Page 4 Straight Betting
The two images above extracted from company booklets, are historic examples of artistic company product promotion in the early 1920s in the case of the lower image above and 1930 for the upper image. Low image resolution was probably normal back then.
Following is an extract from the ATL (Automatic Totalisators Limited) booklet titled The Computer Tote 1974 which relates to Singapore in the computer era, 48 years after the Julius Tote was installed. The totalisator business had changed considerably in the near half a century, going from 16 TIMs in 1926 to 256 in 1974 when this article was written! And now the extract:
The Singapore Turf Club and Automatic Totalisators Limited were associated with one another long before the computer tote was ever thought of. That association goes back as far as 1926, in the days of the T-model ford, when the club commissioned A.T.L to install its first Electro-mechanical Totalisator.
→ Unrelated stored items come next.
Computed values

compound	case	functional	remark	energy of reactive adsorption from the gas phase, negative for exothermic adsorption [eV]
HfCl₄ on bare tetragonal rutile SnO₂(110)	coverage 0.78 per nm², reacted: split into HfCl3 (on O and Sn) and Cl (on Sn), 1 Hf-Cl bond opened	rev-vdW-DF2//r²SCAN+rVV10	not checked against measurements; depends on the slab's thickness; other products may be lower	-3.48
NF3 adsorbed on α-cristobalite SiO2(101) with 4.9 Si-CH3 per nm²	coverage 0.61 per nm², reacted: split into CH3NF2 (with CH3 from the surface, unbound) and F (on Si), 1 F-N bond opened	RPBE-D3//r²SCAN+rVV10	not checked against measurements; other products may be lower	-3.14
XeF₂ on the wurtzite ZnO(101̄0) facet, hydroxylated with 3.0 terminal and 3.0 bridging OH per nm² and carrying 3.0 H₂O per nm²	coverage 0.75 per nm², reacted: split into Xe (unbound) and 2 × F (on Zn), 2 Xe-F bonds opened	r²SCAN+rVV10	not checked against measurements; other products may be lower	-1.92
acetone adsorbed on Si(100)-(2×1), with one H on each dimer atom	coverage 0.85 per nm², reacted: C3H7O (with H from the surface, on Si)	ωB97M-V//r²SCAN+rVV10	not checked against measurements; other products may be lower	-1.76
CO₂ on the OH/H-terminated Si₀.₅Ge₀.₅(100) surface (OH on each dimer's Si, H on its Ge, on alternate sides of the row)	coverage 0.82 per nm², reacted: 1 of its O on 1 Si, its C on 1 Ge, inserted into a surface bond, and in the surface 1 Ge-Si bond opened	HSE06-D3//r²SCAN+rVV10	not checked against measurements; one random arrangement of the alloy; other products may be lower	-0.63
O₃ on clean Ni(111)	coverage 1.20 per nm², reacted: split into 3 × O (on Ni), 2 O-O bonds opened	vdW-DF2	the same calculation in r2SCAN+rVV10 missed its lab check; other products may be lower	-8.31
HCl adsorbed on fluorinated bixbyite In2O3(111), with 10.1 F per nm²	coverage 0.56 per nm², reacted: split into Cl (on In) and H (on F), 1 Cl-H bond opened	r²SCAN+rVV10	not checked against measurements; one of several forms of this termination; other products may be lower	-1.17
NEt3 adsorbed on Ru(0001), with a full layer of H in fcc hollows	coverage 0.99 per nm², reacted: C6H16N (with H from the surface, unbound)	rev-vdW-DF2	not checked against measurements; other products may be lower	-0.69
HI on clean W(110)	coverage 0.88 per nm², reacted: split into I (on W) and H (on W), 1 I-H bond opened	RPBE	the same calculation in r2SCAN+rVV10 missed its lab check; other products may be lower	-2.65
InCl₃ on clean Co(0001)	coverage 1.19 per nm², reacted: split into In (on Co) and 3 × Cl (on Co), 3 In-Cl bonds opened	r²SCAN+rVV10	this method missed its lab check; counts from the monomer, though the vapour can be largely dimers; other products may be lower	-4.45
GeH4 adsorbed on bare NiSi(010), in the setting Pnma, whose b is the shortest axis	coverage 0.89 per nm², reacted: split into GeH3 (on Ni and Si) and H (on Si), 1 Ge-H bond opened	RPBE	not checked against measurements; the thin slab distorts; the surface is metastable, as it has a lower form; other products may be lower	-0.87
GaN(0001) with OH on three of every four top Ga atoms and H₂O on the fourth, with adsorbed HBr	coverage 0.95 per nm², reacted: split into Br (unbound) and H (on O), 1 Br-H bond opened	HSE06-D3//r²SCAN+rVV10	not checked against measurements; the slab has an unscreened polarization field; the surface is metastable, as it has a lower form; other products may be lower	-1.16
hydroxylated α-Al₂O₃(0001) (15.3 bridging OH per nm²) with adsorbed TaBr₅	coverage 0.73 per nm², reacted: TaOHBr5 (with OH from the surface, unbound)	RPBE-D3//r²SCAN+rVV10	not checked against measurements; other products may be lower	-1.34
hexafluoroacetylacetone (enol) adsorbed on β-Si3N4(0001) with 6.0 NH2 and 6.0 NH per nm²	coverage 0.67 per nm², reacted: split into C5HO2F6 (unbound) and H (on N), 1 O-H bond opened	HSE06-D3//r²SCAN+rVV10	not checked against measurements; other products may be lower	-1.23
SiMeCl3 adsorbed on bare RuAl(110)	coverage 1.00 per nm², reacted: split into SiCH3 (on Al and Ru) and 3 × Cl (on Al and Ru), 3 Si-Cl bonds opened	r²SCAN+rVV10	this method missed its lab check; other products may be lower	-3.65
HfCp2Cl2 adsorbed on bare θ-TaN(0001), ending in Ta	coverage 1.12 per nm², reacted: split into HfC10H10Cl (on Ta) and Cl (on Ta), 1 Hf-Cl bond opened	r²SCAN+rVV10	this method missed its lab check; the surface is metastable, as it has a lower form; other products may be lower	-4.79
O₂ on bare C54-phase TiSi₂(001)	coverage 0.64 per nm², reacted: split into 2 × O (on Si and Ti), 1 O-O bond opened	RPBE	not checked against measurements; the thin slab distorts; the surface is metastable, as it has a lower form; other products may be lower	-7.11
MoF₆ adsorbed on the clean anatase TiO₂(101) surface	coverage 0.86 per nm², reacted: split into MoF5 (on O and Ti) and F (on Ti), 1 Mo-F bond opened	HSE06-D3//r²SCAN+rVV10	not checked against measurements; other products may be lower	-2.28
clean monoclinic HfO₂(1̄11) substrate after H₂O₂ adsorption	coverage 0.76 per nm², reacted: split into O2H (on Hf) and H (on O), 1 O-H bond opened	rev-vdW-DF2//r²SCAN+rVV10	other products may be lower	-1.99
NiCp2 adsorbed on bare Mo(110)	coverage 0.89 per nm², reacted: split into NiC10H9 (on Mo) and H (on Mo), 6 Ni-C and 1 C-H bonds opened	rev-vdW-DF2	the same calculation in r2SCAN+rVV10 missed its lab check; other products may be lower	-5.34
SiMe3(OH) adsorbed on hydroxylated monoclinic ZrO2(-111), with 4.5 bridging OH per nm²	coverage 0.75 per nm², reacted: split into SiC3H9O (on Zr) and H (on O), 1 O-H bond opened	HSE06-D3//r²SCAN+rVV10	not checked against measurements; other products may be lower	-1.89
SiH3(NEt2) adsorbed on bare CoSi2(111), ending in a Si-Co-Si trilayer	coverage 0.91 per nm², reacted: split into SiC4H12N (on Co and Si) and H (on Co and Si), 1 Si-H bond opened	rev-vdW-DF2	not checked against measurements; other products may be lower	-2.35
ZnEt2 adsorbed on bare α-MoO3(010)	coverage 0.77 per nm², reacted: split into Zn (on O) and C4H10 (unbound), 2 Zn-C bonds opened and 1 C-C bond formed	rev-vdW-DF2//r²SCAN+rVV10	not checked against measurements; electrons probably enter the slab's conduction band, so it's sensitive to the cell and method; other products may be lower	-1.97
H2S adsorbed on amorphous InGaZnO4 with 6.9 OH per nm²	coverage 0.86 per nm², reacted: split into SH (on Zn) and H (on O), 1 S-H bond opened	r²SCAN+rVV10	not checked against measurements; one small patch, and a learned potential made the glass; the surface is metastable, as it has a lower form; other products may be lower	-1.23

As the popularity of racing in Singapore grew, so did the demands on the Club's totalisator operations and over the years additional equipment has been installed to keep its on-course betting service to the public continuously updated.Last year, when the progressive Singapore Turf Club decided to go electronic and install a Totalisator System with a capacity to meet its rapidly growing turnover in betting it selected A.T.L's newest computer system.
The A.T.L Computer Totalisator System using two Digital Equipment Corporation PDP 11 Computers is flexible and capable of any required expansion to meet future growth.
The Singapore computer tote caters for standard betting pools, Win, Place and Forecast with a current capacity of 256 Ticket Issuing Machines.